The task:
From the records below, please repeat exactly the line that has "(R-3m): thermal conductivity", the line that has "r2SCAN functional) 85.45", and every line between them, and nothing else.

Extracted data:
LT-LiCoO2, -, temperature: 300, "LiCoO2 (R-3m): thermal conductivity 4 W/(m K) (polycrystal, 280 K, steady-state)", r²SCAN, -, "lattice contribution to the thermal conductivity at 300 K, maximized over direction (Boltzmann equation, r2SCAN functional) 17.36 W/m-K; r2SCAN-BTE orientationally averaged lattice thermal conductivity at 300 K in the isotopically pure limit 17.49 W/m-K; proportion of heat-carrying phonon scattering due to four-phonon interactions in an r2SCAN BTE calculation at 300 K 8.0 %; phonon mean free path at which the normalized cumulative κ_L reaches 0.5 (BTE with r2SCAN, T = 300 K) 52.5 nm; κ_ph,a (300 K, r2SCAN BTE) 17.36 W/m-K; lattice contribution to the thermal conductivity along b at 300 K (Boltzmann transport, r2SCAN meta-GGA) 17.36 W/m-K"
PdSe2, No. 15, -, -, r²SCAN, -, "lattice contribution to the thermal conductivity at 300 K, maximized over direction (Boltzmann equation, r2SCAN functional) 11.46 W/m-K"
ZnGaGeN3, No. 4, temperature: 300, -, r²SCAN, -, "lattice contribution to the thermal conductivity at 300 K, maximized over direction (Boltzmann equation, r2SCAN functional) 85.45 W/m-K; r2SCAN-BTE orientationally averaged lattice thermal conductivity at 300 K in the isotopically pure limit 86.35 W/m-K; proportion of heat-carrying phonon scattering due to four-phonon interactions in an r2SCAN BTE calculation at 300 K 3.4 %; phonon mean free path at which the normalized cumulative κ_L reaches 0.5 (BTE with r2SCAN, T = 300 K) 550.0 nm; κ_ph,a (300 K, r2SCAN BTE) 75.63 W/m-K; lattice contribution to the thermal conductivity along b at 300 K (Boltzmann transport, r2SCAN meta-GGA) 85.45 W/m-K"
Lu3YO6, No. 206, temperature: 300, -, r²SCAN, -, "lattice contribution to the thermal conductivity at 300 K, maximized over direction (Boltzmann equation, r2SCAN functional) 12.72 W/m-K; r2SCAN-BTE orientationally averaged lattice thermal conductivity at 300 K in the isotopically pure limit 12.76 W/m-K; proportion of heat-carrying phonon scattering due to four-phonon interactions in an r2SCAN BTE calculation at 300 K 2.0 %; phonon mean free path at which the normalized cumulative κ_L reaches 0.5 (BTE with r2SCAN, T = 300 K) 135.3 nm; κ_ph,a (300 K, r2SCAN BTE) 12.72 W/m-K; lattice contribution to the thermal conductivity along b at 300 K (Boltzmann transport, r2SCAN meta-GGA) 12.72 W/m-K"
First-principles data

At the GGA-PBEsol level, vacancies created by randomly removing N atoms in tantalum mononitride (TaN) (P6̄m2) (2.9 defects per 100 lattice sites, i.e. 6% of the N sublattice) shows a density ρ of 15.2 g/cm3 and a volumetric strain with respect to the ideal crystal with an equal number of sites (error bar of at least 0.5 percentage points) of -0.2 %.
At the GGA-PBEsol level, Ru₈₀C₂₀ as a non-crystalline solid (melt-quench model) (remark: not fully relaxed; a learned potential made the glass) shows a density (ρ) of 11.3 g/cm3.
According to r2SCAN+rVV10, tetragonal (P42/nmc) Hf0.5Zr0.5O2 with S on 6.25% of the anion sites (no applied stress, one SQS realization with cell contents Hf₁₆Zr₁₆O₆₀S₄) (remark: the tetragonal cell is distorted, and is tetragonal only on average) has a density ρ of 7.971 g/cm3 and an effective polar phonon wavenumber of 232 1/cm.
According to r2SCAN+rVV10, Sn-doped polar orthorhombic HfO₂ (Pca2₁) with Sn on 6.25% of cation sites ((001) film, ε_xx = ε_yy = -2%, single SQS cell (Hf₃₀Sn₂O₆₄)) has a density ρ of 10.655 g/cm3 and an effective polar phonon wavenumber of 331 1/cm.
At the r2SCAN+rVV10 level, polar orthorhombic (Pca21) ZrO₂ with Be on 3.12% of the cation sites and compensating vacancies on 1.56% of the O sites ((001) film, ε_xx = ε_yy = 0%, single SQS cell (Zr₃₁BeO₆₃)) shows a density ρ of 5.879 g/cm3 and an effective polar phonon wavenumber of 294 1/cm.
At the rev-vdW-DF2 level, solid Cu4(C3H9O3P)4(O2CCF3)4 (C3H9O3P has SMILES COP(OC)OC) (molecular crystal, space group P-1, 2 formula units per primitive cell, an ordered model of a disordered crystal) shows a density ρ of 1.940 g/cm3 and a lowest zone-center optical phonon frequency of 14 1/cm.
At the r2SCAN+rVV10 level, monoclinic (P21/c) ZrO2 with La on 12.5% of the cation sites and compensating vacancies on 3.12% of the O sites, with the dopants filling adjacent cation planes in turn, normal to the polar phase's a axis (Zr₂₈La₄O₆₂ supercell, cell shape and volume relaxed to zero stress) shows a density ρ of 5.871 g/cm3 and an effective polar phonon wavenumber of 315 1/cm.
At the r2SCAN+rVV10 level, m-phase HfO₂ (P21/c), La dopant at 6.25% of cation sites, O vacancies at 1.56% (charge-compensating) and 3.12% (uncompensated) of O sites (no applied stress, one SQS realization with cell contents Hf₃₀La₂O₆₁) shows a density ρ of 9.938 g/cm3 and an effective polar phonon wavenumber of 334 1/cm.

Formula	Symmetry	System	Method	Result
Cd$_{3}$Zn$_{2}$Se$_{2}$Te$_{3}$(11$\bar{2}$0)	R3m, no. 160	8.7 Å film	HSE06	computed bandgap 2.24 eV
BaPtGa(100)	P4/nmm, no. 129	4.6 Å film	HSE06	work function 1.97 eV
==
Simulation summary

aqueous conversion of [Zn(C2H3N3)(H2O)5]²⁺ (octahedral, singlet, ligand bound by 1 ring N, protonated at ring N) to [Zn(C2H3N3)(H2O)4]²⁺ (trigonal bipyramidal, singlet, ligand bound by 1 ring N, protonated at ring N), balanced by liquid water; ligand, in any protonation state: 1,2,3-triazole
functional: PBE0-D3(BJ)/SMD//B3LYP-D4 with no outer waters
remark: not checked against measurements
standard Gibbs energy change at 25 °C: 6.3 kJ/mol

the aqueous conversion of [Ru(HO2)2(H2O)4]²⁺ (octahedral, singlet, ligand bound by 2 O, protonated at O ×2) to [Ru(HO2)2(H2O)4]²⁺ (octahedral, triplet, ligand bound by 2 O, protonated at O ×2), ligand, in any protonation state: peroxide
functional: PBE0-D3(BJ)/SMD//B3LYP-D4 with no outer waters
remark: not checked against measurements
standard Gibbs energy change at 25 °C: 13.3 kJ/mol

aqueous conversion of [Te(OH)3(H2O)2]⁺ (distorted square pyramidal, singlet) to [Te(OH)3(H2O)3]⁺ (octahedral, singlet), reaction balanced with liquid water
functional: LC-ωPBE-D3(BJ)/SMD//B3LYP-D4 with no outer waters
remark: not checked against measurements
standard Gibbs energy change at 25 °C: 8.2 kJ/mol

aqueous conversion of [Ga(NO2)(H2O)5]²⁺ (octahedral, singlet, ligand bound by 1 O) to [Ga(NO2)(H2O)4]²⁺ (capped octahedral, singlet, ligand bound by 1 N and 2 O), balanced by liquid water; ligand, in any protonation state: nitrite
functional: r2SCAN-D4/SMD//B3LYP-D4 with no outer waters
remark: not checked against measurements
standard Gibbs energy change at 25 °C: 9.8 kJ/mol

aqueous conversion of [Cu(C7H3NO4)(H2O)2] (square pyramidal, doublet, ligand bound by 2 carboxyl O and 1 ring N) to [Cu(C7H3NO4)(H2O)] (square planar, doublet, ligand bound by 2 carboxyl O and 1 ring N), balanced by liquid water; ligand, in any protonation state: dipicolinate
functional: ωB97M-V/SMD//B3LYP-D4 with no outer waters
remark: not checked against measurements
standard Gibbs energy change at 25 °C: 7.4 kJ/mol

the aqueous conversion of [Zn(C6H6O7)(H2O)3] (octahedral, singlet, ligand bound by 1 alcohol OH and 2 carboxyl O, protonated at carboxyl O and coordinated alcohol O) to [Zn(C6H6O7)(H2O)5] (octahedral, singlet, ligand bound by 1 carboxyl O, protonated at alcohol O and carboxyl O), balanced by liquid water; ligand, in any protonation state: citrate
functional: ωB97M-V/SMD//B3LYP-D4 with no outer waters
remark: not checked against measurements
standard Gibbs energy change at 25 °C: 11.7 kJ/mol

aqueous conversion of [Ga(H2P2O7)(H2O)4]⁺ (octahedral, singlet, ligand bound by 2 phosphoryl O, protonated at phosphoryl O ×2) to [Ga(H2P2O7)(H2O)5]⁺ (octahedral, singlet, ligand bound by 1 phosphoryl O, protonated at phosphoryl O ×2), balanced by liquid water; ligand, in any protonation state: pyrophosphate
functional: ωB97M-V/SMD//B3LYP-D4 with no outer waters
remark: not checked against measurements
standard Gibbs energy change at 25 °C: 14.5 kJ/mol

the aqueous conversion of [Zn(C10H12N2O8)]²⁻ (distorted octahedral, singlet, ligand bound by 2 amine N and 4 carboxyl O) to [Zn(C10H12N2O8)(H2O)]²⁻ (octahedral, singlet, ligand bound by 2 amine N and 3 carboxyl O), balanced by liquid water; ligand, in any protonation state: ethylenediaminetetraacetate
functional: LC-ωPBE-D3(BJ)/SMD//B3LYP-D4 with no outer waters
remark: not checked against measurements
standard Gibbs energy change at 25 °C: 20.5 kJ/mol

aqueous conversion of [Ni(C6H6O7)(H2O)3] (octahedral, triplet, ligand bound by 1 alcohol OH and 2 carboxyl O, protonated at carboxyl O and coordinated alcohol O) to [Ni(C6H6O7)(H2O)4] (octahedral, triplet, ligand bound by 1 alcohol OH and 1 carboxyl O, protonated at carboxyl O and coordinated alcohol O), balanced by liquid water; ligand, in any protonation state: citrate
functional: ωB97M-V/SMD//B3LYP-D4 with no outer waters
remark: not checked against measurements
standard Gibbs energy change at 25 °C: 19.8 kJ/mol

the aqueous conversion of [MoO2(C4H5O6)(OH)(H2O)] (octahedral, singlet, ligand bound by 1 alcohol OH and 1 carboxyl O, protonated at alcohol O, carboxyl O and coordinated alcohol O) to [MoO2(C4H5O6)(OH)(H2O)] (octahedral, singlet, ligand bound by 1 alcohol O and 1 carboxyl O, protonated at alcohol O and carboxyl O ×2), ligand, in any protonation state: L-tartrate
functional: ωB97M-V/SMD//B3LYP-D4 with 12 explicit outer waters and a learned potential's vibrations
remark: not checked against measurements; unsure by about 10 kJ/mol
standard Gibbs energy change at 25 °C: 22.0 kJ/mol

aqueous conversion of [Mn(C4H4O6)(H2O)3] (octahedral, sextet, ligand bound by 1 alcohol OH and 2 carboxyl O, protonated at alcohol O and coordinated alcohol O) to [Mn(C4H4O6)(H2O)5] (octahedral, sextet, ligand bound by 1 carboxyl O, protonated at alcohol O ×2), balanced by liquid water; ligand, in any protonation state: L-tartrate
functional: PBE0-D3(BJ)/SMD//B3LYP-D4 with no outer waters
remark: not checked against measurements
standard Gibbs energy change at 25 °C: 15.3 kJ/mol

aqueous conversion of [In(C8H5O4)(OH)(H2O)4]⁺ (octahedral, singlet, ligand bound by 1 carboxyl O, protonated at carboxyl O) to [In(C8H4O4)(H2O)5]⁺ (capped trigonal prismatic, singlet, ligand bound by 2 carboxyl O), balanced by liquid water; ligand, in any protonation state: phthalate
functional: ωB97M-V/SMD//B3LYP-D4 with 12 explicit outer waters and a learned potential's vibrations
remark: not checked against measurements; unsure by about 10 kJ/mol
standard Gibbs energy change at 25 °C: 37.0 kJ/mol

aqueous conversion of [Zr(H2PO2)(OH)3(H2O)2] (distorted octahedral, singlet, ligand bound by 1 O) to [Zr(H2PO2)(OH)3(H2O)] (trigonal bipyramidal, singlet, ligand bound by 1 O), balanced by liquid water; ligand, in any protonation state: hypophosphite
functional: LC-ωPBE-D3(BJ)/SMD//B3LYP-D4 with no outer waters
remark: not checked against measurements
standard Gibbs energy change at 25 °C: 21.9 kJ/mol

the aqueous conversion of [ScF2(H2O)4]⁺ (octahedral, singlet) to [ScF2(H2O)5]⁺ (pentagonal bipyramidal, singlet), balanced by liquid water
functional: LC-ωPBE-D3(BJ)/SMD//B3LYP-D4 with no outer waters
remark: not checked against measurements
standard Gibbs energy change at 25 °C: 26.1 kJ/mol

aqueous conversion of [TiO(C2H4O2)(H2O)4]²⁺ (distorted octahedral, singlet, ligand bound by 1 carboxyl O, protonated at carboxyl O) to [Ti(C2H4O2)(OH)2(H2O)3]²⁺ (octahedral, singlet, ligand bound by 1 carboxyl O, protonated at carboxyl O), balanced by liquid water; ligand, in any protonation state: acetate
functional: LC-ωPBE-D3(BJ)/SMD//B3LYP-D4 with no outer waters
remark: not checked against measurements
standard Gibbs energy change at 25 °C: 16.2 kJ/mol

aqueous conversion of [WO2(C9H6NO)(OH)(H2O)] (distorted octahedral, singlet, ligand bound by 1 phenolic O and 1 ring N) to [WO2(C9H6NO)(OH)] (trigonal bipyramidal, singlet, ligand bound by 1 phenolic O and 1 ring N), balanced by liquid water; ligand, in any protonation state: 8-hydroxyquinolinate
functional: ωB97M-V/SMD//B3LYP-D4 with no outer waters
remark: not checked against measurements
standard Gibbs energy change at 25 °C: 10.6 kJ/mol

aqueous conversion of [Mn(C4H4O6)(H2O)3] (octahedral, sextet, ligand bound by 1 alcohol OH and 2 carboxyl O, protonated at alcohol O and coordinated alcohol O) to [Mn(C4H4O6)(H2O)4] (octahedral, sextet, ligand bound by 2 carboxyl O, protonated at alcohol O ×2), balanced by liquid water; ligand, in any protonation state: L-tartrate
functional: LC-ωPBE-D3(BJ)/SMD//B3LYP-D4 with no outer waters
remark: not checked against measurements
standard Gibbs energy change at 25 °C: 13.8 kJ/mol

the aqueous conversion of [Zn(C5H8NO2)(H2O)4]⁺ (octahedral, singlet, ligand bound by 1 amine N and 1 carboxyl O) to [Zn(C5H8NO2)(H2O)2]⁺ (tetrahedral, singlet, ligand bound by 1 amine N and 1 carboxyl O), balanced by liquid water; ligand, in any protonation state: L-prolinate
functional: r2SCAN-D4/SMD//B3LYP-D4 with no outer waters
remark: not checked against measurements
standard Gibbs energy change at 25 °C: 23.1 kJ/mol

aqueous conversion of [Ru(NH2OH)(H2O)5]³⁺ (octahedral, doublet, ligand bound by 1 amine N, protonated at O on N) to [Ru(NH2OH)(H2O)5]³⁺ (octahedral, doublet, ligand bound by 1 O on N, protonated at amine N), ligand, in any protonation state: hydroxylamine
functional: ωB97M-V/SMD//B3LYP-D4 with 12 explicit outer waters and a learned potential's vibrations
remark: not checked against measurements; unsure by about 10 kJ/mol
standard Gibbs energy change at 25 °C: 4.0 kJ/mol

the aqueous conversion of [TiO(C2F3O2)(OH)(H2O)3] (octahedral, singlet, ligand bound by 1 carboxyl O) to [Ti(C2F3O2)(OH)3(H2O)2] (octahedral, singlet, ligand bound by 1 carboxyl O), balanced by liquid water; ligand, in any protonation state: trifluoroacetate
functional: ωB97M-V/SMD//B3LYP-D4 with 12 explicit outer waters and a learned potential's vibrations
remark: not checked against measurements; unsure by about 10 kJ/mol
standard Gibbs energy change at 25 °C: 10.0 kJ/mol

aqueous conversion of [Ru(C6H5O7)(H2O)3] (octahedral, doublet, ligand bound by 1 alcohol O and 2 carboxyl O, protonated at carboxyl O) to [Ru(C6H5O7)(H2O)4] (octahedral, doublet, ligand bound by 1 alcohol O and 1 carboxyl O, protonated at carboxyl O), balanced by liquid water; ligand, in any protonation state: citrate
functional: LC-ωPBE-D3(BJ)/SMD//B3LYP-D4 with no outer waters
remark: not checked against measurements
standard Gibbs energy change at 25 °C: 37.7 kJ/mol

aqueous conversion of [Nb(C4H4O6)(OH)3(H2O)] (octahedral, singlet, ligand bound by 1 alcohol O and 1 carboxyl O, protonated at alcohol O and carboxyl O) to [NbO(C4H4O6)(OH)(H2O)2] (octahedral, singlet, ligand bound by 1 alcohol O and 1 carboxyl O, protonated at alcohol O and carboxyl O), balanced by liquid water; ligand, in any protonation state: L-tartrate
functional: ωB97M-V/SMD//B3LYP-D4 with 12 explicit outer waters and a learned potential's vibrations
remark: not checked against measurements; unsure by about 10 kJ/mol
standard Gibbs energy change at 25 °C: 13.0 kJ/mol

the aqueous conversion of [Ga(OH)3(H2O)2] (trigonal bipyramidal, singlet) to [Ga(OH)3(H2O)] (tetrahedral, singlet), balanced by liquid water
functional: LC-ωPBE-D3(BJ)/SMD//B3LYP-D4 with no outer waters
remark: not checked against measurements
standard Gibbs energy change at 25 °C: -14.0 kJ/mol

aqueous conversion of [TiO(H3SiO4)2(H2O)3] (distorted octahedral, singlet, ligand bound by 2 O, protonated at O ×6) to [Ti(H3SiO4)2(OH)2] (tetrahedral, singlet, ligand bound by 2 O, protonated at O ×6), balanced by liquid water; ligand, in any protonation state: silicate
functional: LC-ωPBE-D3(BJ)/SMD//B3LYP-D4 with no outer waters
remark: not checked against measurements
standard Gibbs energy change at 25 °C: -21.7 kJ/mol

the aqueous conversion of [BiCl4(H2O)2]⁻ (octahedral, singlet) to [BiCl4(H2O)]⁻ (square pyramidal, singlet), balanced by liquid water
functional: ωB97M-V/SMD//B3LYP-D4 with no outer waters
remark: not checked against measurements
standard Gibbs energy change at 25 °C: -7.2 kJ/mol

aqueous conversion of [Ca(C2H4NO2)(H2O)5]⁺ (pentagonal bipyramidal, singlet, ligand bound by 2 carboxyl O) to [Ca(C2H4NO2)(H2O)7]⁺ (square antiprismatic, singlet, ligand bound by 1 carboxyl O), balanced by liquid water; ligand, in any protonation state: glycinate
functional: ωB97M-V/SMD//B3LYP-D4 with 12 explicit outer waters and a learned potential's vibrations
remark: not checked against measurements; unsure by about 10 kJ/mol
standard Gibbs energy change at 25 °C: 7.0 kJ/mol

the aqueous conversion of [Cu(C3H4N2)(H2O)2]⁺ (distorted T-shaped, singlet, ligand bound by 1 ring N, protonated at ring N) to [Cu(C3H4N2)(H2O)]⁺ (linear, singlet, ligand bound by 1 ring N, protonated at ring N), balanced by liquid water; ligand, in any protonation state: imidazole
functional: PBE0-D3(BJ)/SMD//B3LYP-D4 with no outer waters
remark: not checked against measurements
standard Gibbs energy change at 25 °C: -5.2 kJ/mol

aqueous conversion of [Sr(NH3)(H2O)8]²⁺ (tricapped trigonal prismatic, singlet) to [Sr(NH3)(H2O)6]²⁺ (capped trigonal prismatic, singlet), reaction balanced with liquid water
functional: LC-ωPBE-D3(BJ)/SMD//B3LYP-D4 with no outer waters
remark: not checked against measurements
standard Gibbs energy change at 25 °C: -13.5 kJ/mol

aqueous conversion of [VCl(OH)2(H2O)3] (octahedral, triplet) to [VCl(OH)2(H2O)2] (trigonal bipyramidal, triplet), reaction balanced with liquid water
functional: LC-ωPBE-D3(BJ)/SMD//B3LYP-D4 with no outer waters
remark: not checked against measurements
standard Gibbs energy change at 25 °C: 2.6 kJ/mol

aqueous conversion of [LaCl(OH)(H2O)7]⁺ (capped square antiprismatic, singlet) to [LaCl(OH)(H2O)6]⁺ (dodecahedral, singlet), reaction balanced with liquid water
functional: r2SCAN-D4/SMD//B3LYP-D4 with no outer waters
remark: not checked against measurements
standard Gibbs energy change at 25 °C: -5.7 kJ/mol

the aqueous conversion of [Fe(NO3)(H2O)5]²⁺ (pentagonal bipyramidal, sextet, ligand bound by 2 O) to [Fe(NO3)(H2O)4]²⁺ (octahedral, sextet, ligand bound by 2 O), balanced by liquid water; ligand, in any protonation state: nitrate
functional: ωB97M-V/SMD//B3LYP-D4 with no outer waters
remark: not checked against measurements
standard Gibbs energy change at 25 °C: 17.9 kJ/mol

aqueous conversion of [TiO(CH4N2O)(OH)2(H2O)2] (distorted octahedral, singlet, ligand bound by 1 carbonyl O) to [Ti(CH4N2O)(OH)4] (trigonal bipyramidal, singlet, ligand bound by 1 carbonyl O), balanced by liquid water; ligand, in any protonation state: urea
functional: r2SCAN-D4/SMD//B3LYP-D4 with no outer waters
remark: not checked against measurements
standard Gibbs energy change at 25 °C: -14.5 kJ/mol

Output of the task:
LT-LiCoO2, -, temperature: 300, "LiCoO2 (R-3m): thermal conductivity 4 W/(m K) (polycrystal, 280 K, steady-state)", r²SCAN, -, "lattice contribution to the thermal conductivity at 300 K, maximized over direction (Boltzmann equation, r2SCAN functional) 17.36 W/m-K; r2SCAN-BTE orientationally averaged lattice thermal conductivity at 300 K in the isotopically pure limit 17.49 W/m-K; proportion of heat-carrying phonon scattering due to four-phonon interactions in an r2SCAN BTE calculation at 300 K 8.0 %; phonon mean free path at which the normalized cumulative κ_L reaches 0.5 (BTE with r2SCAN, T = 300 K) 52.5 nm; κ_ph,a (300 K, r2SCAN BTE) 17.36 W/m-K; lattice contribution to the thermal conductivity along b at 300 K (Boltzmann transport, r2SCAN meta-GGA) 17.36 W/m-K"
PdSe2, No. 15, -, -, r²SCAN, -, "lattice contribution to the thermal conductivity at 300 K, maximized over direction (Boltzmann equation, r2SCAN functional) 11.46 W/m-K"
ZnGaGeN3, No. 4, temperature: 300, -, r²SCAN, -, "lattice contribution to the thermal conductivity at 300 K, maximized over direction (Boltzmann equation, r2SCAN functional) 85.45 W/m-K; r2SCAN-BTE orientationally averaged lattice thermal conductivity at 300 K in the isotopically pure limit 86.35 W/m-K; proportion of heat-carrying phonon scattering due to four-phonon interactions in an r2SCAN BTE calculation at 300 K 3.4 %; phonon mean free path at which the normalized cumulative κ_L reaches 0.5 (BTE with r2SCAN, T = 300 K) 550.0 nm; κ_ph,a (300 K, r2SCAN BTE) 75.63 W/m-K; lattice contribution to the thermal conductivity along b at 300 K (Boltzmann transport, r2SCAN meta-GGA) 85.45 W/m-K"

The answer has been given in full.